Still, he said he sees no other plausible motive.
“There are no other motives for why someone wanted to kill me except for this political motive,” he said.
The Islamic Republic’s proxy method
Khoshnood has, for years, been one of Sweden’s more visible critics of the Islamic Republic, writing and speaking publicly about Iranian intelligence operations, the regime’s networks in Scandinavia, and what he says are Tehran-linked influence and intimidation efforts inside Sweden.
He said that his work has likely put him on a target list.
“I think it’s about what I have done, and the contacts and networks I have,” he said.
He also said Swedish security services had previously warned him to be alert.
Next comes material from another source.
First-principles data

According to B2GP-PLYP-D3(BJ)//ωB97X-D3(BJ), the gas-phase ion-pair formation e⁻ + RuCpCl(CO) → RuCp(CO)⁺ + Cl⁻ + e⁻ (remark: not checked against measurements) has a thermochemical threshold energy at 0 K of 7.02 eV. According to r2SCAN, the bound C–vacancy pair, with the vacancy on the Al site, in OsAl [Pm-3m] (C next to 4 Os and 1 Al) has a vibrational energy ħω of C in the fixed host (lowest of three modes) of 64 meV, a vibrational energy ħω of C in the fixed host (middle of three modes) of 70 meV and a vibrational energy ħω of C in the fixed host (highest of three modes) of 70 meV. According to HSE06 (partly with r2SCAN force constants) + T-matrix and Boltzmann transport, sulfur substituting for oxygen (S_{O}) in ZnInGaO4 [R3m] (ordered model, (1 Ga + 3 Zn)-coordinated O site, neutral, 1e20 defects/cm³, averaged over directions) (remark: the same calculation in r2SCAN missed its lab check; the real, disordered material conducts heat much less well; probably a little high, from the phonon mesh) has a reduction of the lattice thermal conductivity at 300 K of 13 % and an added thermal resistivity at 300 K of 6.0 m K/kW. At the ωB97M-V//ωB97X-D3(BJ) level, the gas-phase dissociative ionization e⁻ + Ir(MeCp)(cod) → Ir(cod)⁺ + MeCp + 2 e⁻ (cod: 1,5-cyclooctadiene) (remark: not checked against measurements) shows a thermochemical threshold energy at 0 K of 10.90 eV. According to ωB97M-V//ωB97X-D3(BJ), gaseous HN3 (name: hydrazoic acid) (remark: the ion is at best metastable) has an adiabatic electron affinity of -0.06 eV. At the HSE06 level, Cl on S's site in free-standing monolayer 2H-MoS2 (remark: such values missed their lab check) shows a transition level above valence band (+1/0) of 1.38 eV, a transition level below conduction band (+1/0) of 0.84 eV, a transition level relative to the vacuum level (+1/0) of -4.99 eV, a transition level above valence band (0/-1) of 2.34 eV, a transition level below conduction band (0/-1) of -0.12 eV and a transition level relative to the vacuum level (0/-1) of -4.04 eV. According to PBE0-D3(BJ)//ωB97X-D3(BJ), the gas-phase dissociative electron attachment e⁻ + V(NMe2)2 → V(NMe2) + NMe2⁻ (remark: not checked against measurements) has a thermochemical threshold energy at 0 K of 2.67 eV. According to r2SCAN + transition-state theory, oxygen vacancy (V_O) in amorphous indium gallium oxide with In:Ga = 1:5 (180-atom sample no. 7) (remark: a learned potential made the glass; not checked against measurements) has an activation energy of the defect's diffusivity (charge +2, 100 to 400 °C) of 1.36 eV and a log10 of the diffusivity's Arrhenius prefactor in cm²/s (charge +2, 100 to 400 °C) of -2.7. At the r2SCAN level, an O atom (bonded to 2 In and 1 Ga at 1.81 to 2.14 Å) in In-Ga-Zn oxide (amorphous, 3:1:1 metal atomic ratio) (defect-free, quenched sample 2) (remark: such values missed their lab check; a learned potential made the glass) shows a quadrupole coupling C_Q of ¹⁷O of 3.37 MHz and a field-gradient asymmetry η of 0.75. At the HISS level, H_i point defect near the interface of a-Al2O3 on a-InGaZn4O7 (1.5 Å into the amorphous Al2O3 from interface 2, bonded to 1 O at charge +1, bonded to 2 Al at charge -1) (remark: one site in one model; one charge is only metastable; its depth differs with its charge; the same calculation in HSE06 missed its lab check) shows a transition level above valence band of amorphous InGaZn4O7 (+1/0) of 5.98 eV and a transition level above valence band of amorphous InGaZn4O7 (+1/-1) of 3.98 eV. According to ωB97M-V/C-PCM//B3LYP-D4, the aqueous cleavage of the Si-O bond of Si(OSiH3)2F-OSiH3 (a cluster model of SiO2) by NH3 (3 further explicit waters, etchant at 1 mol/L, associative path) (remark: this method missed its lab check; the change with temperature is unreliable) has a log10 of the Eyring rate per bond in s⁻¹ (80 °C, 1 mol/L of etchant) of -2.0. According to ωB97M-V/SMD//B3LYP-D4 with 12 explicit outer waters, Cr(OH)(H2O)4⁺ (aq) (square pyramidal, quintet) has a mean total intrinsic atomic orbital charge on the outer waters of 0.29 e. According to PBEsol, indium-doped TiO2 anatase with interstitial lithium (2 In in place of Ti and 2 Li_int in 8 formula units) (lowest arrangement found, stress-free) (remark: the same calculation in r2SCAN+rVV10 missed its lab check; these methods wrongly put other TiO2 phases below rutile) has an energy relative to the rutile phase of 22.3 meV per formula unit. According to RPBE//rev-vdW-DF2, CNH* ⟶ CN* + H* at the Ni-terminated (100) facet of δ-phase Ni2Si (lattice constants b < a < c) has an activation barrier from the adsorbed reactant of 0.88 eV. According to r2SCAN, Σ3 (112)[1-10] symmetric tilt grain boundary of CsCl-structured NiAl with substitutional Co on Al sites (2.49 solute atoms per nm²) has a shortest Co-Ni distance of 2.44 Å, a shortest Co-Al distance of 2.45 Å, an expansion normal to the boundary, relative to the clean one of -0.03 Å and a magnetic moment of the Co solute of 1.89 μB. According to PBEsol on HSE06 geometries, copper substituting for silicon (Cu_{Si}) in 4H-SiC (4H polytype, charge -1, spin 1, on the hexagonal site of Si, about C3v symmetry, nucleus: Si with 4 C at 1.82 to 1.90 Å, 3.04 Å from the atom with the most spin, mean of 3 alike) (remark: not fully relaxed; the isotropic part lacks core polarization) has an isotropic ²⁹Si hyperfine coupling a of -4.94 MHz and an axial ²⁹Si hyperfine coupling b (A∥ = a + 2b) of -0.87 MHz.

“Around one and a half [or] two years before this happened, I had a talk with the Swedish security services,” he told the Post. “They asked me to be more careful about my surroundings.”
He said the case fits what he sees as a broader Iranian pattern of dissidents and perceived enemies targeted through deniable criminal or local proxies operating at arm’s length.
Khoshnood’s suspicions also come amid a more public warning from Sweden’s own security establishment.
In a threat assessment published on March 3, Sapo, Sweden’s Security Service, said the ongoing escalation involving Iran has increased the threat not primarily against Sweden itself, but against targets located in Sweden.
Sapo said Iran and its intelligence and security services have long conducted security-threatening activity against Sweden, including intelligence-gathering and the mapping of opposition figures. It also noted that Iran has previously planned and carried out violent acts in Sweden using proxies.
The agency added that the current regional escalation has increased the threat to American, Israeli, and Jewish interests, as well as to Iranian opposition groups and individuals in Sweden.
The statement did not refer specifically to Khoshnood’s case, but it closely tracks the pattern he says he believes targeted him.
One of the more interesting aspects of the case, Khoshnood said, is that the alleged would-be attacker did not fit the stereotypical image of a foreign operative.
The youth who came to his door, he said, looked Swedish, spoke perfect Swedish, and appeared to be a local criminal recruit rather than an ideological militant.
“Some of these guys, they want just the money. They don’t care about anything else,” Khoshnood said. “A network that pays better is what they work for.”
That, he argued, is what allows hostile states and their intermediaries to operate with distance and deniability – outsourcing violence to criminal subcontractors who may move between gang assignments, personal disputes, and political targeting with little regard for the difference.
“And that’s also the reason why the regime in Iran uses these criminal networks and gangs,” he said. “It’s easy for them to deny that they have been part of this terror operation.”
For now, the courtroom focus will remain on the teenagers and the alleged operational cell around them. But the larger question – who gave the order, and whether Swedish authorities can ultimately trace it back to Tehran – remains unanswered.